We let politics get in the way for a long time. My big brother is so much kinder than I gave him credit for, so much more intuitive, so much smarter, so very ethical and thoughtful. I understand now why his wife acts like she does–defensive, territorial, protective–around me. I have been the snarky lefty, and my brothers have been the imaginary enemy for a long time now. I’ve been the fly in the ointment and the abrasive other side of shit. It’s been a battle, when it should have been a bonding. We shouldn’t HAVE TO BOND while someone we love is dying, but in these waters, death and tragedy are the only way we’re going to connect and maybe even get us to another level. 

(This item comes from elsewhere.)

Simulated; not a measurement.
{"material": "P6₃/mmc RhTe(10-10) on Fm-3m CoSi₂(111)", "family": "joints between two conductors", "design": {"substrate": "CoSi2", "film": "RhTe", "fit": 1}, "method": "One abrupt interface between two stoichiometric slabs in vacuum, at 0 K, with the film strained to the substrate. Indices are on the axes of each space group's standard setting. Each crystal was relaxed beforehand in r²SCAN+rVV10 in VASP. The learned potential PET-MAD ranked its faces and endings, and with D3 chose the arrangement, and but for magnetic metals and some other magnets set the film's thinning and inner displacements and each slab's far face, which DFT holds as they are. r²SCAN+rVV10 in our DFT code (PAW, 480 eV, dipole correction) relaxed up to 6 Å on each side of the interface, and the same atoms of each slab alone, for up to three pairs of endings. The values are those of the pair with the highest work of separation less the cost of its two cuts, which is the potential's less what the bare slabs gain in DFT.", "check_against_measurements": {"summary": "The works were compared with published values for 30 pairs. The 6 pairs of solid elements, whose values rest on estimated surface energies, were 0.27 J/m² off (root mean square), but the 24 of a metal on a carbide, nitride or boride, mostly measured as liquid drops and then raised by 28% (the median by which the solid metals' calculated surface energies exceed their liquids' measured surface tensions), were 1.3 J/m² too high on average, and their differences hardly beat predicting none (1.15 against 1.26 J/m²). The work functions of 41 faces, nearly all of elements, were 0.31 eV off, and 0.11 eV too low on average. Works between other compounds, and the distance, are unchecked. About a fifth of the library was added after this comparison: most of its magnets, ordered alloys and semimetals, every crystal of over 24 atoms, and those with Pr, Nd or a noble gas.", "properties": {"work of separation": {"bar": "missed, with an error in a change of 1.18 J/m², against a bar of 0.45 and 1.44 for predicting no change", "least_change_taken_as_resolved": "1.45 J/m²"}, "contact potential": {"bar": "missed, with an error in a change of 0.41 eV, against a bar of 0.30 and 0.82 for predicting no change", "least_change_taken_as_resolved": "0.45 eV"}}}, "warnings": ["Nothing tests how far the two crystals would react in time, or whether this interface could be grown. Other faces, endings or oxygen contents can give very different values."], "caution": "Some of these results are doubtful; see the notes after them.", "substrate": {"formula": "CoSi2", "space_group": "Fm-3m", "lattice_lengths_A": [5.308, 5.308, 5.308], "face": "(111)", "cells_in_the_ending": 1, "outer_planes_before_relaxing": "Si, Co at 0.8 Å, Si at 1.5 Å", "on_the_relaxed_bare_face": "each element's outermost atom lies at a depth of 0.0 Å for Si and 0.7 Å for Co", "bare_work_function_eV": 5.23}, "film": {"formula": "RhTe", "space_group": "P6_3/mmc", "lattice_lengths_A": [4.006, 4.006, 5.693], "face": "(10-10)", "cells_in_the_ending": 1, "outer_planes_before_relaxing": "Te, Rh₂ at 1.2 Å, Te at 2.3 Å", "on_the_relaxed_bare_face": "each element's outermost atom lies at a depth of 0.0 Å for Te and 1.3 Å for Rh", "note": "The lattice lengths are the unstrained crystal's, and the bare levels the strained film's.", "bare_work_function_eV": 4.81}, "fit": "6 cells of RhTe(10-10) on 11 of CoSi₂(111), with [2-42-3] along [2-31], in 134.2 Å² and 228 atoms; the film is strained by +2.1% and −4.0% in the plane and +1.5% along its normal", "values": {"work_of_separation_J_per_m2": 1.82, "shortest_distance_across_A": 2.29, "contact_potential_eV": -0.42}, "standard_errors": {}, "definitions": {"work_of_separation_J_per_m2":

My big brother likes to be organized–he got that shit from our mother–he likes everything in its place and things to be where they need to be. He sends me pictures of Dad’s stuff, and I pick out the piece or pieces that I can’t live without from among the piles, and he sets them aside for me. I don’t know where his mind is, but I know he’s hurting. He’s the oldest son, the man in charge, and perchance he didn’t ask for that title, but that’s what he got. He was the first. When he was born, my mom was nineteen, and my dad twenty-one, and I’m not even sure my dad was present for the birth of his first child. He and my other brother who I can’t bring myself to talk about got the young–the very young–parents. I got the ones in their thirties. 

But I believe I started this reverie with a bottle of Maker’s Mark, or half.  It’s still there.  I got it out my bag when I decided sleep wasn’t coming and brought it to the dining room table as an option.  But I don’t want it.  I really don’t want it.  I’m staring at it now with more curiosity than actual desire to consume.  I’m so tired of booze.